Sunday 22 August 2010

Thomas Jefferson and Paint



As you can see, I am a great fan and student of Thomas Jefferson's Monticello. So it was with great interest that I read the July/August edition of Elle Decor. It features the makeover of Jefferson's dining room, which has been bathed in a subdued Wedgewood blue for more than 70 years. New research indicates that around 1815 the dining room was painted, at great expense, a chrome yellow. The yellow that Jefferson used was 33 times the cost of white paint (Imagine what Jefferson would have done with a credit card!).




Jefferson and Monticello, the Biography of a Builder, by Jack McLaughlin, is a particularly interesting book. It talks in part about the problems of painting at Monticello. Of course Jefferson didn’t have the luxury of running to Lowe’s or Home Depot. Instead, he hired a master painter by the name of Richard Barry to come and paint for two full years.
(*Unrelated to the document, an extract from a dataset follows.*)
Calculated properties

hexagonal ScNbN₂ (P6₃/mmc, No. 194) was studied in the RPA on formation and cohesion (on PBEsol's orbitals), where its E_f (RPA) equals -1.75 eV atom⁻¹. Within the RPA on formation and cohesion (on PBEsol's orbitals), cubic Sc₄C₃ (I4̄3d, No. 220) is found to have an E_f (RPA) of -0.65 eV atom⁻¹ and an E_coh (RPA) of 5.70 eV atom⁻¹. hexagonal HgO (P3₁21, No. 152) was studied in the RPA on formation and cohesion (on PBE's orbitals), where its E_f (RPA) equals -0.40 eV atom⁻¹ and its E_coh (RPA) equals 1.79 eV atom⁻¹. When HgO (P3121) is measured, the formation enthalpy is -21.4 kcal/mol (hexagonal, 298 K). When HgO (Pnma) is measured, the cohesive energy is 400 kJ/mol (heats of formation). CrB-type YSi (Cmcm, No. 63) was studied in the RPA on formation and cohesion (on PBEsol's orbitals), where its E_f (RPA) equals -0.89 eV atom⁻¹ and its E_coh (RPA) equals 5.07 eV atom⁻¹. Experimentally, it has a formation enthalpy of -135 kJ/mol, or -0.698 eV/atom (298 K). Within the RPA on formation and cohesion (on PBEsol's orbitals), tetragonal KCdSb (P4/nmm, No. 129) is found to have an E_f (RPA) of -0.46 eV atom⁻¹ and an E_coh (RPA) of 1.95 eV atom⁻¹. cubic ScNiAs (F4̄3m, No. 216) was studied in the RPA on formation and cohesion (on PBEsol's orbitals) (remark: from grey As), where its E_f (RPA) equals -1.05 eV atom⁻¹. Within the RPA on formation and cohesion (on PBEsol's orbitals), rhombohedral SrZrN₂ (R3̄m, No. 166) (remark: from hcp Zr) is found to have an E_f (RPA) of -1.44 eV atom⁻¹. tetragonal Y₂CdGe₂ (P4/mbm, No. 127) was studied in the RPA on formation and cohesion (on PBEsol's orbitals), where its E_f (RPA) equals -0.81 eV atom⁻¹ and its E_coh (RPA) equals 4.07 eV atom⁻¹. tetragonal TiNi₆Si (P4/mmm, No. 123) was studied in the RPA on formation and cohesion (on PBEsol's orbitals) (remark: from hcp Ti), where its E_f (RPA) equals -0.40 eV atom⁻¹. Ru2GeSi (P21) was studied in the RPA on formation and cohesion (on PBEsol's orbitals), where its E_f (RPA) equals -0.45 eV atom⁻¹ and its E_coh (RPA) equals 5.69 eV atom⁻¹. tetragonal BaHg₃Tl (I4̄m2, No. 119) was studied in the RPA on formation and cohesion (on PBEsol's orbitals), where its E_f (RPA) equals -0.37 eV atom⁻¹ and its E_coh (RPA) equals 1.35 eV atom⁻¹. Within the RPA on formation and cohesion (on PBEsol's orbitals), Li2AuSn (F-43m) (remark: from white Sn) is found to have an E_f (RPA) of -0.54 eV atom⁻¹. Within the RPA on formation and cohesion (on PBEsol's orbitals), cubic Sr₂Ge (Fm3̄m, No. 225) is found to have an E_f (RPA) of -0.57 eV atom⁻¹ and an E_coh (RPA) of 2.79 eV atom⁻¹. Within the RPA on formation and cohesion (on PBEsol's orbitals), calcite-type AlBO₃ is found to have an E_f (RPA) of -2.97 eV atom⁻¹ and an E_coh (RPA) of 6.15 eV atom⁻¹. Within the RPA on formation and cohesion (on PBEsol's orbitals), orthorhombic LiCu₅Si₂ (Pmm2, No. 25) is found to have an E_f (RPA) of -0.11 eV atom⁻¹ and an E_coh (RPA) of 3.39 eV atom⁻¹. Within the RPA on formation and cohesion (on PBEsol's orbitals), tetragonal Y₂RhIr₄AlB₂ (P4/mbm, No. 127) is found to have an E_f (RPA) of -0.87 eV atom⁻¹.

From Jefferson and Monticello comes this account:

“House painting during the late eighteenth and early nineteenth centuries took much more skill than is required in our age of manufactured paints and high-speed application techniques. Paints and varnishes were mixed by hand, and colors were created by eye. The only method of application was by brush or spatula. Like most of the building trades, painting technology had changed little in hundreds of years. Paint was made possible by the properties of certain vegetable oils, particularly linseed oil, which is derived from pressed flax seed. When most other oils are spread thin and allowed to dry, they form a sticky, gummy residue, but linseed oil will spread into a hard, tough film. If resins are added, it becomes a varnish; the addition of white lead and pigment produces paint. Master painters such as Barry were expert at mixing linseed oil, white lead, color pigment, and turpentine into a high-quality paint. They were also skilled in applying paint, not only in single colors, but in an imitation of grained wood, marble or stone. Barry painted imitation wood grain and stone at Monticello, and quite possibly artificial marble for the fireplace fascias, which were later replaced by the real thing ...”

Mr. McLaughlin also mentions that Jefferson painted some of his floors, including the entrance hallway, a grass green. It was a stylish floor treatment at the time, and a great advocate was Gilbert Stuart. He supplied Jefferson with a hand-painted “chip,” which Jefferson passed on to the house painter.